**WHAT IS NEEDED:** In the records that follow, find the line with "cubic Ba2ZrTiO6 (space"; from there, retype every line exactly through the line with "tetragonal ordered ZnTe0.5Se0.5", which also belongs to the answer.

──────────

Calculated properties

## moissanite-6H (SiC)
DFT-PBE results
lattice constant a: 3.094 Å
lattice constant c: 15.18 Å
density: 3.175 g/cm³
mean distance to the nearest neighbour: 1.894 Å
shortest distance from C to its first shell of neighbours: 1.893 Å
longest distance from C to its first shell of neighbours: 1.903 Å
expt.: a = 3.081, c = 15.117 Å (6H, 297 K, Debye-Scherrer), density = 3.2 g/cm³ (α (6H))

## Ba2ZrTiO6 (space group P4/mmm), -1% (110) biaxial strain
DFT-r2SCAN results
lattice constant a: 5.774 Å
lattice constant c: 4.085 Å
density: 6.215 g/cm³
mean distance to the nearest neighbour: 2.175 Å
shortest distance from Ti to its first shell of neighbours: 1.958 Å
longest distance from Ti to its first shell of neighbours: 2.043 Å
compound, symmetry, functional, result
HfTiN2Br2, Pmm2, r2SCAN + spin-orbit coupling, valence spin splitting 0.00 meV; valence spin splitting coefficient α 0.10 eV Å; conduction spin splitting 0.00 meV; conduction spin splitting coefficient α 0.05 eV Å
Rb2AgHCl6, P21/c, r2SCAN + spin-orbit coupling, valence spin splitting 0.00 meV; valence spin splitting coefficient α 0.00 eV Å; conduction spin splitting 0.00 meV; conduction spin splitting coefficient α 0.00 eV Å
BaHgCdBr6, P312, r2SCAN + spin-orbit coupling, valence spin splitting 29 meV; valence spin splitting coefficient α 0.20 eV Å; conduction spin splitting 0.00 meV
NaLi3(NO3)4, R32, r2SCAN + spin-orbit coupling, valence spin splitting 0.00 meV; conduction spin splitting 0.00 meV
C14H10N2O, P21, r2SCAN + spin-orbit coupling, valence spin splitting 0.00 meV; conduction spin splitting 0.00 meV
CsCuZrSeS2, Cmcm, r2SCAN + spin-orbit coupling, valence spin splitting 0.00 meV; valence spin splitting coefficient α 0.00 eV Å; conduction spin splitting 0.00 meV; conduction spin splitting coefficient α 0.00 eV Å
BaPbSn2Se4, P2/m, r2SCAN + spin-orbit coupling, valence spin splitting 0.00 meV; valence spin splitting coefficient α 0.00 eV Å; conduction spin splitting 0.00 meV; conduction spin splitting coefficient α 0.00 eV Å
C32H34N2O2S2, P-1, r2SCAN + spin-orbit coupling, valence spin splitting 0.00 meV; valence spin splitting coefficient α 0.00 eV Å; conduction spin splitting 0.00 meV; conduction spin splitting coefficient α 0.00 eV Å
Nb2Fe2BiSb, Pm, r2SCAN + spin-orbit coupling, valence spin splitting 0.00 meV; conduction spin splitting 0.00 meV
KAgHfSe2S, P21/m, r2SCAN + spin-orbit coupling, valence spin splitting 0.00 meV; valence spin splitting coefficient α 0.00 eV Å; conduction spin splitting 0.00 meV; conduction spin splitting coefficient α 0.00 eV Å
CaSn2S3, P-3m1, r2SCAN + spin-orbit coupling, valence spin splitting 0.00 meV; valence spin splitting coefficient α 0.00 eV Å; conduction spin splitting 0.00 meV; conduction spin splitting coefficient α 0.00 eV Å
Li4CrO5, C2/c, r2SCAN + spin-orbit coupling, valence spin splitting 0.00 meV; valence spin splitting coefficient α 0.00 eV Å; conduction spin splitting 0.00 meV; conduction spin splitting coefficient α 0.00 eV Å
NH4InBr4, I41/a, r2SCAN + spin-orbit coupling, valence spin splitting 0.00 meV; valence spin splitting coefficient α 0.00 eV Å; conduction spin splitting 0.00 meV; conduction spin splitting coefficient α 0.00 eV Å
diphosphorus tetrabromide (P2Br4), P-1, r2SCAN + spin-orbit coupling, valence spin splitting 0.00 meV; valence spin splitting coefficient α 0.00 eV Å; conduction spin splitting 0.00 meV; conduction spin splitting coefficient α 0.00 eV Å
SiP, R3m, r2SCAN + spin-orbit coupling, valence spin splitting 0.00 meV; conduction spin splitting 0.00 meV
ScIn(BO3)2, R-3, r2SCAN + spin-orbit coupling, valence spin splitting 0.00 meV; valence spin splitting coefficient α 0.00 eV Å; conduction spin splitting 0.00 meV; conduction spin splitting coefficient α 0.00 eV Å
DFT results

cubic AlN (space group F-43m) | PBE | orientationally averaged electronic relative permittivity εr,∞ 4.584 | mean long-wavelength refractive index 2.141 | signed birefringence (nε − nω) 0.000; vs lab value: electronic permittivity 4.2 (zinc blende); AlN (P63mc): refractive index 2.15 (infrared)
orthorhombic LiGaAsCl (space group I212121), at 6 GPa | PBEsol (remark: doubtful) | orientationally averaged electronic relative permittivity εr,∞ 7.131
trigonal InGa5P5As (space group P3m1) | PBE (remark: doubtful) | orientationally averaged electronic relative permittivity εr,∞ 11.48
CdGa2Te4 (space group I-4), on the lattice of CdIn2Te4 | PBE (remark: doubtful) | orientationally averaged electronic relative permittivity εr,∞ 9.830 | mean long-wavelength refractive index 3.135; vs lab value: unstrained CdGa2Te4 (I-4): refractive index 3 (spectroscopic ellipsometry)
cubic Ba2ZrTiO6 (space group Fm-3m), at 20 GPa | PBE | orientationally averaged electronic relative permittivity εr,∞ 5.577 | mean long-wavelength refractive index 2.362 | signed birefringence (nε − nω) 0.000
tetragonal ordered ZnTe0.5Se0.5 (space group P-4m2), +1% biaxial strain in the (100) plane, other dimensions held | PBE (remark: doubtful) | orientationally averaged electronic relative permittivity εr,∞ 8.488
β-H2CdO2 | PBEsol+D3(BJ) | orientationally averaged electronic relative permittivity εr,∞ 3.660 | mean long-wavelength refractive index 1.913 | signed birefringence (nε − nω) -0.222; vs lab value: refractive index 1.802 (at 589 nm, middle principal value)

──────────

**EXERCISE OUTPUT:**
cubic Ba2ZrTiO6 (space group Fm-3m), at 20 GPa | PBE | orientationally averaged electronic relative permittivity εr,∞ 5.577 | mean long-wavelength refractive index 2.362 | signed birefringence (nε − nω) 0.000
tetragonal ordered ZnTe0.5Se0.5 (space group P-4m2), +1% biaxial strain in the (100) plane, other dimensions held | PBE (remark: doubtful) | orientationally averaged electronic relative permittivity εr,∞ 8.488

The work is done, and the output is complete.